Techcrunch:The fbOpen Initiative: Facebook Confirms Plans to Open-Source Its Platform

This is the first step in the Facebook strategy. Opening up the APIs will encourage more applications to tie in, creating a wealth of new applications. Over time, the applications used will increase and users will become accustomed to working on, in, and around Facebook. This usage momentum will lead to a usage lock-in, in which people won’t want to change from their regular habits. It’s not lock-in the traditional sense of software, but in a more individual, personal level. The irony here is opening up their APIs leads to lock-in.

The next thing they should do is to put into place the right incentives to motivate companies to start using the API. From a technology perspective, they should immediately start being very careful about the API migration. Once you have people making calls into your API, one simple change can lead to massive downstream repercussions for all the apps using it.

From Financial Times: Web 2.0 fails to produce cash

Quote: “The shortage of revenue among social networks, blogs and other “social media” sites that put user-generated content and communications at their core has persisted despite more than four years of experimentation aimed at turning such sites into money-makers.”

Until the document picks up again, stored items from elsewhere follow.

Calculated properties

ordered Mg0.75Zn0.25S (Pmn21), temperature: 300, grain: 20, mass of: S, mass: 21.4
functional: Boltzmann equation in r2SCAN, with S's mass set to 21.4
coherence fraction κC/(κP + κC) at 300 K from r2SCAN BTE calculations with one element's mass modified: 1.58 %
four-phonon contribution to the total scattering rate of heat-carrying phonons at 300 K with one element's mass modified (BTE, r2SCAN): 8.5 %
phonon mean free path at 50% cumulative lattice thermal conductivity at 300 K (BTE, r2SCAN, one element's mass changed): 167.9 nm
κL along a at 300 K (BTE, r2SCAN, one element's mass modified): 15.02 W/m-K
r2SCAN lattice thermal conductivity κ_lat in the b direction at 300 K from the Boltzmann transport equation with one element's mass altered: 13.46 W/m-K
c-axis lattice thermal conductivity at 300 K from the Boltzmann transport equation in r2SCAN with the atomic mass of one element altered: 14.80 W/m-K

spinel CdIn2O4 (Fd-3m), temperature: 300, mass of: Cd, mass: 40.1
functional: Boltzmann equation in r2SCAN, with Cd's mass set to 40.1
coherence fraction κC/(κP + κC) at 300 K from r2SCAN BTE calculations with one element's mass modified: 2.52 %
four-phonon contribution to the total scattering rate of heat-carrying phonons at 300 K with one element's mass modified (BTE, r2SCAN): 4.7 %
phonon mean free path at 50% cumulative lattice thermal conductivity at 300 K (BTE, r2SCAN, one element's mass changed): 213.8 nm
κL along a at 300 K (BTE, r2SCAN, one element's mass modified): 18.89 W/m-K
r2SCAN lattice thermal conductivity κ_lat in the b direction at 300 K from the Boltzmann transport equation with one element's mass altered: 18.89 W/m-K
c-axis lattice thermal conductivity at 300 K from the Boltzmann transport equation in r2SCAN with the atomic mass of one element altered: 18.89 W/m-K

Nd1 O1 Sb1 Zn1 (P4/nmm), temperature: 300, grain: 20, mass of: Sb, mass: 74.9
functional: Boltzmann equation in r2SCAN, with Sb's mass set to 74.9
coherence fraction κC/(κP + κC) at 300 K from r2SCAN BTE calculations with one element's mass modified: 4.00 %
four-phonon contribution to the total scattering rate of heat-carrying phonons at 300 K with one element's mass modified (BTE, r2SCAN): 13.0 %
phonon mean free path at 50% cumulative lattice thermal conductivity at 300 K (BTE, r2SCAN, one element's mass changed): 19.8 nm
κL along a at 300 K (BTE, r2SCAN, one element's mass modified): 5.09 W/m-K
r2SCAN lattice thermal conductivity κ_lat in the b direction at 300 K from the Boltzmann transport equation with one element's mass altered: 5.09 W/m-K
c-axis lattice thermal conductivity at 300 K from the Boltzmann transport equation in r2SCAN with the atomic mass of one element altered: 2.01 W/m-K

Mg1 Se1 Te1 Zn1 (R3m), temperature: 300, mass of: Mg, mass: 112.4
functional: Boltzmann equation in r2SCAN+rVV10, with Mg's mass set to 112.4
coherence fraction κC/(κP + κC) at 300 K from r2SCAN BTE calculations with one element's mass modified: 0.72 %
four-phonon contribution to the total scattering rate of heat-carrying phonons at 300 K with one element's mass modified (BTE, r2SCAN): 14.1 %
phonon mean free path at 50% cumulative lattice thermal conductivity at 300 K (BTE, r2SCAN, one element's mass changed): 102.0 nm
κL along a at 300 K (BTE, r2SCAN, one element's mass modified): 11.37 W/m-K
r2SCAN lattice thermal conductivity κ_lat in the b direction at 300 K from the Boltzmann transport equation with one element's mass altered: 11.37 W/m-K
c-axis lattice thermal conductivity at 300 K from the Boltzmann transport equation in r2SCAN with the atomic mass of one element altered: 8.45 W/m-K

Ag1 Al1 Te4 Zn2 (I-42m), temperature: 300, mass of: Ag, mass: 65.4
functional: Boltzmann equation in r2SCAN, with Ag's mass set to 65.4
coherence fraction κC/(κP + κC) at 300 K from r2SCAN BTE calculations with one element's mass modified: 1.34 %
four-phonon contribution to the total scattering rate of heat-carrying phonons at 300 K with one element's mass modified (BTE, r2SCAN): 21.5 %
phonon mean free path at 50% cumulative lattice thermal conductivity at 300 K (BTE, r2SCAN, one element's mass changed): 159.3 nm
κL along a at 300 K (BTE, r2SCAN, one element's mass modified): 6.07 W/m-K
r2SCAN lattice thermal conductivity κ_lat in the b direction at 300 K from the Boltzmann transport equation with one element's mass altered: 6.07 W/m-K
c-axis lattice thermal conductivity at 300 K from the Boltzmann transport equation in r2SCAN with the atomic mass of one element altered: 5.72 W/m-K

Be4 Na1 P3 (R-3m), temperature: 300, mass of: Na, mass: 6.9
functional: Boltzmann equation in r2SCAN, with Na's mass set to 6.9
coherence fraction κC/(κP + κC) at 300 K from r2SCAN BTE calculations with one element's mass modified: 4.21 %
four-phonon contribution to the total scattering rate of heat-carrying phonons at 300 K with one element's mass modified (BTE, r2SCAN): 16.6 %
phonon mean free path at 50% cumulative lattice thermal conductivity at 300 K (BTE, r2SCAN, one element's mass changed): 17.0 nm
κL along a at 300 K (BTE, r2SCAN, one element's mass modified): 11.38 W/m-K
r2SCAN lattice thermal conductivity κ_lat in the b direction at 300 K from the Boltzmann transport equation with one element's mass altered: 11.38 W/m-K
c-axis lattice thermal conductivity at 300 K from the Boltzmann transport equation in r2SCAN with the atomic mass of one element altered: 2.93 W/m-K

Hg2GeSiP4 (I-4), temperature: 300, mass of: Hg, mass: 112.4
functional: Boltzmann equation in r2SCAN, with Hg's mass set to 112.4
coherence fraction κC/(κP + κC) at 300 K from r2SCAN BTE calculations with one element's mass modified: 2.22 %
four-phonon contribution to the total scattering rate of heat-carrying phonons at 300 K with one element's mass modified (BTE, r2SCAN): 21.2 %
phonon mean free path at 50% cumulative lattice thermal conductivity at 300 K (BTE, r2SCAN, one element's mass changed): 184.3 nm
κL along a at 300 K (BTE, r2SCAN, one element's mass modified): 3.73 W/m-K
r2SCAN lattice thermal conductivity κ_lat in the b direction at 300 K from the Boltzmann transport equation with one element's mass altered: 3.73 W/m-K
c-axis lattice thermal conductivity at 300 K from the Boltzmann transport equation in r2SCAN with the atomic mass of one element altered: 3.31 W/m-K

CuAlSnSe4 (I-4), temperature: 300, mass of: Cu, mass: 160.0
functional: Boltzmann equation in r2SCAN+rVV10, with Cu's mass set to 160
coherence fraction κC/(κP + κC) at 300 K from r2SCAN BTE calculations with one element's mass modified: 1.30 %
four-phonon contribution to the total scattering rate of heat-carrying phonons at 300 K with one element's mass modified (BTE, r2SCAN): 12.0 %
phonon mean free path at 50% cumulative lattice thermal conductivity at 300 K (BTE, r2SCAN, one element's mass changed): 161.3 nm
κL along a at 300 K (BTE, r2SCAN, one element's mass modified): 3.67 W/m-K
r2SCAN lattice thermal conductivity κ_lat in the b direction at 300 K from the Boltzmann transport equation with one element's mass altered: 3.67 W/m-K
c-axis lattice thermal conductivity at 300 K from the Boltzmann transport equation in r2SCAN with the atomic mass of one element altered: 4.04 W/m-K

chalcopyrite BeGeAs2, temperature: 300, mass of: Be, mass: 65.4
functional: Boltzmann equation in r2SCAN, with Be's mass set to 65.4
coherence fraction κC/(κP + κC) at 300 K from r2SCAN BTE calculations with one element's mass modified: 1.02 %
four-phonon contribution to the total scattering rate of heat-carrying phonons at 300 K with one element's mass modified (BTE, r2SCAN): 6.6 %
phonon mean free path at 50% cumulative lattice thermal conductivity at 300 K (BTE, r2SCAN, one element's mass changed): 120.1 nm
κL along a at 300 K (BTE, r2SCAN, one element's mass modified): 37.43 W/m-K
r2SCAN lattice thermal conductivity κ_lat in the b direction at 300 K from the Boltzmann transport equation with one element's mass altered: 37.43 W/m-K
c-axis lattice thermal conductivity at 300 K from the Boltzmann transport equation in r2SCAN with the atomic mass of one element altered: 37.05 W/m-K

Cu2 Ge1 Hg1 S3 Se1 (Cm), temperature: 300, mass of: Hg, mass: 65.4
functional: Boltzmann equation in r2SCAN, with Hg's mass set to 65.4
coherence fraction κC/(κP + κC) at 300 K from r2SCAN BTE calculations with one element's mass modified: 5.30 %
four-phonon contribution to the total scattering rate of heat-carrying phonons at 300 K with one element's mass modified (BTE, r2SCAN): 23.9 %
phonon mean free path at 50% cumulative lattice thermal conductivity at 300 K (BTE, r2SCAN, one element's mass changed): 77.0 nm
κL along a at 300 K (BTE, r2SCAN, one element's mass modified): 2.91 W/m-K
r2SCAN lattice thermal conductivity κ_lat in the b direction at 300 K from the Boltzmann transport equation with one element's mass altered: 2.75 W/m-K
c-axis lattice thermal conductivity at 300 K from the Boltzmann transport equation in r2SCAN with the atomic mass of one element altered: 2.28 W/m-K

wurtzite-stannite Cu2HgSiS4, temperature: 300, mass of: Hg, mass: 112.4
functional: Boltzmann equation in r2SCAN, with Hg's mass set to 112.4
coherence fraction κC/(κP + κC) at 300 K from r2SCAN BTE calculations with one element's mass modified: 8.28 %
four-phonon contribution to the total scattering rate of heat-carrying phonons at 300 K with one element's mass modified (BTE, r2SCAN): 22.8 %
phonon mean free path at 50% cumulative lattice thermal conductivity at 300 K (BTE, r2SCAN, one element's mass changed): 108.7 nm
κL along a at 300 K (BTE, r2SCAN, one element's mass modified): 2.07 W/m-K
r2SCAN lattice thermal conductivity κ_lat in the b direction at 300 K from the Boltzmann transport equation with one element's mass altered: 1.63 W/m-K
c-axis lattice thermal conductivity at 300 K from the Boltzmann transport equation in r2SCAN with the atomic mass of one element altered: 1.84 W/m-K

Sr3Ga2Ge4O14 (C2), temperature: 300, grain: 20, mass of: Sr, mass: 40.1
functional: Boltzmann equation in r2SCAN, with Sr's mass set to 40.1
coherence fraction κC/(κP + κC) at 300 K from r2SCAN BTE calculations with one element's mass modified: 30.20 %
four-phonon contribution to the total scattering rate of heat-carrying phonons at 300 K with one element's mass modified (BTE, r2SCAN): 20.4 %
phonon mean free path at 50% cumulative lattice thermal conductivity at 300 K (BTE, r2SCAN, one element's mass changed): 8.3 nm
κL along a at 300 K (BTE, r2SCAN, one element's mass modified): 1.94 W/m-K
r2SCAN lattice thermal conductivity κ_lat in the b direction at 300 K from the Boltzmann transport equation with one element's mass altered: 1.60 W/m-K
c-axis lattice thermal conductivity at 300 K from the Boltzmann transport equation in r2SCAN with the atomic mass of one element altered: 2.41 W/m-K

I agree with the comment that there is a shortage of revenue. This stems from a lack of true innovation. If you are creating another communication platform, there had better be something very interesting at it’s roots. If you aren’t differentiating yourself, you won’t be noticed.

The article mentions, but misses, the entire point of social media. It’s a new way of communication and is changing the fundamental flow of information, conversations, and collaboration. Expecting revenue to fall directly from a conversation is a little like a programmer expecting a new language to bring him money.

It’s not the language itself, but rather the application of the language that generates revenue.